Disk-based backup overview
- Posted:
- 17:17 06 Aug 2007
- Topics:
- Storage Management Software | Data Storage Hardware | Storage Management | Networked Storage
Disc backup systems
Backups are all about time. It can take several hours to back up a large server to tape. Backing up an entire data center to tape can take 12 hours or more. Since most network data is inaccessible during a backup process, the procedure is typically performed in the evenings or off-peak hours to minimise service interruptions to end users.

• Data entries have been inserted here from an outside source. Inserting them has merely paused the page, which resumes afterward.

Simulation summary

Al7YN8 (Cm), neutral yttrium vacancy (VY), in the yttrium-rich limit | r²SCAN | unrelaxed formation energy: 8.22 eV | change of net moment: 3 μB
AlLi3N2 (Ia-3), nitrogen on the aluminum site (NAl), Δμ at the growth limit of lowest defect ΔH_f | r²SCAN with HSE06 band edges | formation energy with Fermi level at valence band top (charge -4): 17.98 eV
gamma-SnCu3 (Fm-3m), neutral copper vacancy (VCu), Wyckoff 8c, x = 0.25, y = 0.25, z = 0.25, copper-rich | r²SCAN (remark: Another defect let the crystal relax to a form that is 14 meV per atom lower, so the crystal is unstable at 0 K, and these numbers are for the undistorted form) | unrelaxed formation energy: -0.01 eV | change of net moment: 0.0 μB
ZnMgSe2 (I-42d), lithium substitutional on zinc (LiZn), Δμ at the growth limit of lowest defect ΔH_f | r²SCAN+rVV10 with HSE06 band edges (remark: further charges may be stable) | formation energy with Fermi level at valence band top (charge +1): 1.42 eV | formation energy with Fermi level at valence band top (charge 0): 1.03 eV | formation energy with Fermi level at valence band top (charge -1): 1.64 eV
* ilmenite NbNaO<sub>3</sub>(10-11), 13.3 Å slab: PBEsol ionization energy 6.53 eV
* RuB2-type OsB<sub>2</sub>(100), 4.3 Å slab: PBE surface energy 2.71 J/m²
* rhombohedral Bi (space group R-3m): PBE volume 36.7 Å³ per atom; vs experiment: volume 35.07 Å³/atom (78 K, diffraction)
* HgCd<sub>2</sub>STe<sub>2</sub> (space group Imm2): PBEsol shear modulus (Hill average) 14.30 GPa, Young's modulus (Hill average) 38.97 GPa, Poisson's ratio (Hill average) 0.362, longitudinal speed of sound in a polycrystal 3.216 km/s, transverse speed of sound in a polycrystal 1.495 km/s, elastic Debye temperature 159.9 K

With hard disc costs falling, administrators realise that disc-based storage can accomplish the same backup tasks in just a fraction of the time needed for tape, while being cost competitive with tape systems. Not only does this reduce the backup window, but those same backup discs can also speed recovery times (RTO). Once data is on a disc-based backup system, RAID techniques ensure data integrity and prevent data loss in the face of disc failures. These are significant benefits for busy organisations that rely on 24/7 network operations.
|
||||
Disc vs. tape
Making an argument for tape is becoming increasingly difficult. Tape is a mature and relatively inexpensive offline storage technology, but it does have limitations. Tape is generally slow, so large backup and restore operations can take hours -- even days. Searches are often impractical unless the user knows exactly which tapes and file names are required -- difficulties that increase dramatically when there are hundreds or thousands of tape cartridges to contend with. The media itself is vulnerable to loss or theft, especially when tapes must be transported to off-site storage.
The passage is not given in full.